All that speculation about Meg Ryan and Dennis Quaid getting back together? Untrue, it would seem. "Dennis and Meg are maintaining an amicable relationship for the sake of their child," a source told the New York Daily News. "But she's not coming back, and he's not asking her." Nor is Ryan giving her old gladiator pal Russell Crowe another try. "I don't think for one second she thought that [relationship] was going anywhere," says the source. Anywhere but into boldface type, that is.

What is it with Ron Silver and courts? The actor has just finished playing hotshot lawyer Robert Shapiro in the O.J. Simpson miniseries "An American Tragedy" -- and now he's headed back to the court. He's just signed on to play tennis great Bobby Riggs opposite Holly Hunter's Billie Jean King in a TV movie about their 1973 grudge match. If the tennis shoe fits ...?
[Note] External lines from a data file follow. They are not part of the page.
Estimates, from a fitted model

For each compound: ML-estimated band gap [eV]; ML-estimated mean atomic volume [Å³ per atom]
SrLiLuS3 3.66, 21.7
RbY2AsS7 2.48, 24.8
PrAgSe2O8 3.63, 14.20
Rb2PdBr4 (rubidium palladium bromide) 1.78, 37.0
Cu0.6596Li0.0204Ga0.64Ge0.35S2 2.34, 19.71
Li2SnSi3O9 6.19, 11.29
Ir0.12Bi3.88Si3O12 3.98, 14.28
As2CsFeO7 2.49, 15.39
Rb2PtI3Br3 1.39, 35.4
Sr3I3ClO8 3.47, 18.39
BiOI0.37Br0.63 1.91, 22.3
Na3Sb2Br9 2.70, 32.9
Ba2As0.38Bi1.62Se5 0.96, 30.7
MnAs3H12CN3O6 3.45, 10.70
Ga2SnPbSe6 (gallium tin lead selenide) 1.69, 27.1
SrSiH2O4 7.03, 10.93
Bi2Te1.25O0.75S 0.41, 26.2
AlHg5InTe8 (aluminum mercury indium telluride) 0.73, 32.5
Tl2Si0.92Ge0.08S3 2.36, 26.3
GeNiO3 3.77, 9.82
Tm2SO1.7Sb0.3 2.58, 17.26
Fe2TeS 0.69, 18.66
Ag2GeO2 1.72, 14.93
Rb2SrPbS4 2.29, 29.8
HoTiTa0.9Te0.1O6 3.53, 12.01
CsNdP4S12 2.95, 25.9
Rb2CdGe3Se8 2.24, 29.8
KCd4Al5Se12 (potassium cadmium aluminum selenide) 2.62, 26.3
La2.97Ce0.03RuBr3 (lanthanum cerium ruthenium bromide) 0.64, 31.8
Cd0.3Mg0.7Te (cadmium magnesium telluride) 2.72, 33.0
CoH6C4S5 2.66, 14.71
Li3As0.3Sb0.7S3 2.59, 19.56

Values estimated by a neural network for possibly hypothetical materials (not first-principles results).

formula  symmetry  functional  Poisson's ratio ν
Ba$_3$Sc$_2$O$_5$Te  P4/mmm  ML-DFT-r2SCAN  0.260
Mg7B14C18  P21/c  ML-DFT-r2SCAN  0.205
Sc$_4$MgZn$_3$  Pmmm  ML-DFT-r2SCAN  0.249
Zn$_2$GaTe$_4$  I-42m  ML-r2SCAN+rVV10  0.340
CoMgTiO4  P1  ML-r2SCAN+U  0.305
Ca2MgGa3Al4  P-4m2  ML-DFT-r2SCAN  0.252
PtTi3Sn6  R-3  ML-DFT-r2SCAN  0.304
Ti$_2$TaIn$_2$  C2/c  ML-DFT-r2SCAN  0.306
{"compound": "BiScTeO6", "space_group": "P-31c", "method": "ML-r2SCAN meta-GGA", "formation energy with spin-orbit coupling [eV/atom]": -1.9}
{"compound": "Na2Y2SiS6", "space_group": "C2/m, no. 12", "method": "ML-r2SCAN meta-GGA", "formation energy with spin-orbit coupling [eV/atom]": -1.7}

Crystal & Symmetry & Case & Theory & Remark & (+/0) thermodynamic transition level above the valence band edge [eV] \\
\hline
platinum disulfide & P-3m1 & F_{S} defect & ML-DD-RSH-CAM & further charges may be stable & 0.54 \\
BaSiN₂ & Cmce & La_{Ba} defect & ML-r2SCAN with HSE06 band edges & further charges may be stable & 3.41 \\
CuCd₂F₈ & C2/m & Cdᵢ defect & ML-DFT-HSE06 & further charges may be stable & 1.76 \\
tin dioxide & P4₂/mnm & Hᵢ defect & ML-r2SCAN with HSE06 band edges & further charges may be stable & 2.80 \\
Ba₃AlP₃ & Cmce & Al_{P} defect & ML-DFT-HSE06 & further charges may be stable & 0.67 \\
Ga₂₇As₂₆N & P1 & N_{Ga} defect & ML-DD-RSH-CAM & further charges may be stable & 0.34 \\
AgCdAlSe₃ & Cm & Cd_{Ag} defect & ML-r2SCAN+rVV10 with HSE06 band edges & further charges may be stable & 1.32 \\
Co₂Ge₃Te₃ & R-3 & Zn_{Te} defect & ML-r2SCAN with HSE06 band edges & further charges may be stable & 0.27 \\
Cd3SeS2 & Fdd2 & In on Cd's site & ML-r2SCAN+rVV10 with HSE06 band edges & further charges may be stable & 1.86 \\
Ag₂InGaO₄ & P-3m1 & F_{O} defect & ML-DFT-HSE06 & further charges may be stable & 1.67 \\
AgMgVO4 & Pnma & Ho on Ag's site & ML-DFT-HSE06 & further charges may be stable; 4f levels left out & 2.86 \\
YNiBi & F-43m & Bi_{Y} defect & ML-r2SCAN with HSE06 band edges & further charges may be stable & 0.12 \\
Sc₂Cr₂AsP₃ & C2 & Al_{Sc} defect & ML-DFT-HSE06 & further charges may be stable & 0.10 \\
HgRh₂S₄ & Fd-3m & Hgᵢ defect & ML-r2SCAN with HSE06 band edges & further charges may be stable & 1.13 \\
Mg₂Cd₃Te₅ & I-4m2 & Cd_{Te} defect & ML-DD-RSH-CAM & further charges may be stable & 1.57 \\
Ge₃Si₁₃ & P1 & Sb_{Ge} defect & ML-r2SCAN with HSE06 band edges & further charges may be stable & 1.05 \\
ZnCd₂InAgS₅ & Pm & S_{In} defect & ML-DD-RSH-CAM & further charges may be stable & 0.60 \\
lithium uranate & I4/mmm & Br_{O} defect & ML-r2SCAN with HSE06 band edges & further charges may be stable & 2.35 \\
KDyS₂ & R3̄m & cobalt atom occupying a dysprosium lattice site & ML-r2SCAN+rVV10 with HSE06 band edges & further charges may be stable; 4f levels left out & 0.64 \\
Ga3AlN4 & Pm & O on N's site & ML-r2SCAN with HSE06 band edges & further charges may be stable & 3.68 \\
BeSiAsP & I2₁2₁2₁ & Al_{Be} defect & ML-DFT-HSE06 & further charges may be stable & 1.49 \\
corundum-type Mg₄Nb₂O₉ & - & Nb_{Mg} defect & ML-DD-RSH-CAM & further charges may be stable & 5.20 \\
Cd₄TeSeS₂ & I-42m & Ga_{Cd} defect & ML-r2SCAN+rVV10 with HSE06 band edges & further charges may be stable & 1.59 \\
NaErO₂ & C2/c & Zr_{Er} defect & ML-r2SCAN with HSE06 band edges & further charges may be stable; 4f levels left out & 5.24 \\
HfZrBe₂N₄ & P-4m2 & Beᵢ defect & ML-DFT-HSE06 & further charges may be stable & 2.32 \\
NdMoO₄Br & P-1 & Hᵢ defect & ML-DFT-HSE06 & further charges may be stable; 4f levels left out & 1.92 \\
Ag₃NbTe₂S₂ & Cmm2 & Yb_{Ag} defect & ML-r2SCAN with HSE06 band edges & further charges may be stable & 1.04 \\
CdV2O6 & C2/m & interstitial H & ML-DD-RSH-CAM & further charges may be stable & 2.04 \\
Mg₂HgTe₂S & Aem2 & Co_{Mg} defect & ML-DFT-HSE06 & further charges may be stable & 0.01 \\
Ga₂AlN₃ & Imm2 & Hf_{Ga} defect & ML-DFT-HSE06 & further charges may be stable & 3.73 \\
Al₂SnO₅ & Pnnm & Snᵢ defect & ML-DD-RSH-CAM & further charges may be stable & 5.82 \\
CaAs₂ & Pa-3 & Se_{As} defect & ML-r2SCAN with HSE06 band edges & further charges may be stable & 0.62 \\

{"formula": "Ti4Ta2Re5", "sg": "C2/m", "case": "neutral Ta-site vacancy, Ta-rich limit", "xc": "ML-r2SCAN meta-GGA", "E_form [eV]": 4.37}
{"formula": "ScGaO3", "sg": "Pna21", "case": "O self-interstitial", "xc": "ML-HSE06 hybrid DFT", "remark": "further charges may be stable", "(+1/0) level relative to the valence band maximum [eV]": 1.15}
{"formula": "Ag2Au5Si", "sg": "Pbam", "xc": "ML-r2SCAN meta-GGA", "E_form [eV/atom]": 0.00}
{"formula": "C6H12CaO12S2", "sg": "P-1", "xc": "ML-r2SCAN+rVV10", "electron effective mass [m0]": 7.5}
{"formula": "melt-quenched amorphous SiO2-ZnO-Al2O3 (molar ratio 73.9:17.4:8.7)", "xc": "ML-r2SCAN+rVV10", "remark": "a learned potential made the glass", "mass density (ρ) [g/cm^3]": 2.65}
{"formula": "Rb2Pb(SeO3)2", "sg": "R-3m", "xc": "ML-r2SCAN meta-GGA", "total (electronic + ionic) dielectric constant": 14.6}
{"formula": "Sc2Al23Co2CuPd4", "sg": "Pmmm", "xc": "ML-r2SCAN meta-GGA", "E_form [eV/atom]": -0.47}
{"formula": "Li4PbNiO6", "sg": "C2", "xc": "ML-r2SCAN+U", "E_form [eV/atom]": -1.60}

Predictions of a model fitted to DFT for possibly hypothetical materials (not simulated directly).

Calculations on nitrogen substituting for selenium in cubic CaSe (calcium selenide) (Fm-3m) with ML-HSE06 (remark: further charges may be stable) yield an acceptor ionization energy (0/−1) of 0.9 eV.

# A fitted model's guesses for real and hypothetical materials (not calculations)

Compound & Symmetry & Functional & Result \\
\hline
BaSiBi & C2/m, no. 12 & ML-r2SCAN+rVV10 & interband ε2 (5 eV) 7.46 \\
LiYSiSe$_{4}$ & P2$_{1}$, no. 4 & ML-r2SCAN+rVV10 & distance to the next valence band 0.105 eV \\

Estimates, from a fitted model

Columns: ML-estimated Young's modulus [GPa]; ML-estimated formation enthalpy [eV/atom]
Ir₅Zn₈, 166 -0.26
Hf₀.₆₃Ta₀.₃₇C₀.₉₄, 498 -1.0
TaNbFe2O8, 213 -2.5
NiCuEu, 71 -0.18
Ti3As5, 177 -0.78
Ta₂Ti₃C₃O₂ (space group Fm-3m), 359 -1.6
Er0.92Li0.08, 56 -0.05
AlTi₆SiN₄, 312 -1.5
CdPr₂Li₄Ge₃, 89 -0.61
ZrH₆C₅N₈, 24.0 -0.07
CdGaKSe₃ (space group F-43m), 34.1 -1.0
Ni₀.₇Au₀.₃, 160 0.01
Ta0.486V0.054Fe0.37Al0.09, 261 -0.18
Ga₃B₂₈, 365 -0.04
GeO (germanium(II) oxide), 74 -1.4
ScNi₁₂, 216 -0.17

Crystal & Symmetry & Functional & Electronic polarizability α$_e$ [Å³ per formula unit] \\
\hline
Ag2SnTe3 & Cmc21 & ML-r2SCAN and r2SCAN+rVV10 & 37.0 \\
orthorhombic AlInZnO$_4$ & #74 & ML-r2SCAN meta-GGA & 8.7 \\
rhombohedral IrLa$_3$O$_6$ & #148 & ML-HSE06 hybrid DFT & 19.9 \\
monoclinic BaC$_4$ONH$_7$Cl & #12 & ML-r2SCAN and r2SCAN+rVV10 & 15.9 \\
orthorhombic Rb$_2$O$_2$H$_2$SI$_4$ & #36 & ML-r2SCAN meta-GGA & 37.4 \\
BiSbF8 & P21/m & ML-HSE06 hybrid DFT & 11.1 \\
monoclinic C$_3$H$_5$N$_5$O$_3$Zn & #9 & ML-HSE06 hybrid DFT & 14.2 \\
triclinic CdCrV$_6$O$_{15}$ & #2 & ML-PBEsol+U & 42.0 \\
triclinic Ca$_2$SeO$_6$H$_2$ & #2 & ML-HSE06 hybrid DFT & 11.2 \\
cubic RuSr$_2$H$_6$ & #225 & ML-HSE06 hybrid DFT & 12.3 \\
monoclinic Ca(NH$_2$)$_2$ (calcium amide) & #14 & ML-r2SCAN meta-GGA & 5.88 \\
Cd2BaO3 & Imm2 & ML-HSE06 hybrid DFT & 13.1 \\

Machine-learning estimates

Within ML-r²SCAN, Zr9Cr4Fe [P6_3/mmc] is found to have a Fermi-level spin polarization magnitude of 0 %.
Within ML-r²SCAN, Pm3Hf4Al6Ge7C3 [P4/mmm] is found to have a max. phonon frequency of 667 cm^-1.
Within ML-r²SCAN, Pa3Ni2In3 [P-62m] is found to have an ε2^inter(1 eV) of 46.
ordered MgPbAs1.5P0.5 [C2] was studied in ML-HSE, where its predicted minimum direct energy gap equals 0.8 eV.
ScNi2Zn3 [P6/mmm] was studied in ML-r²SCAN, where its quasi-static Q_LSPR (−ε1/ε2) at 633 nm equals 0.1.
C14H10N4O6Mn [P-1] was studied in ML-r²SCAN+rVV10, where its predicted dE_g/d ln V equals 2.1 eV.
Ba2In3Sn3 [Pmmm] was studied in ML-r²SCAN, where its elastic anisotropy index Aᵁ equals 0.20.
Within ML-r²SCAN, TaMo6 [R-3] is found to have a Poisson ratio of 0.30.
Na2ZnGe3O8 [P2_1] was studied in ML-HSE, where its predicted minimum direct energy gap equals 4.7 eV.
Sr5Ga6O14 [P2_1/c] was studied in ML-HSE06, of the electrons alone, at long wavelengths, where its index of refraction (n) equals 1.8.
P63/mmc Nb2AlC(0001) on F-43m InP(110), fit 2 was studied in ML-r²SCAN+rVV10, where its interface dipole potential step ΔV equals 0.5 eV.
Within ML-r²SCAN+rVV10 and r²SCAN, C12H14Cl2O4 [C2/c] is found to have a valence-band Fröhlich constant of 4.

Coming soon to a television near you: Jeff Goldblum, the actor with the ... strangest ... cadence in the ... business. According to the Hollywood Reporter, Goldblum has just signed a seven-figure deal with 20th Century Fox TV to develop and star in a series for the 2001-02 season. So far there's no concept for the show, but Fox's Dana Walden was moved to comment, "Jeff Goldblum is the type of performer that you just sit around and wait for them to decide to do TV." Well, maybe you do.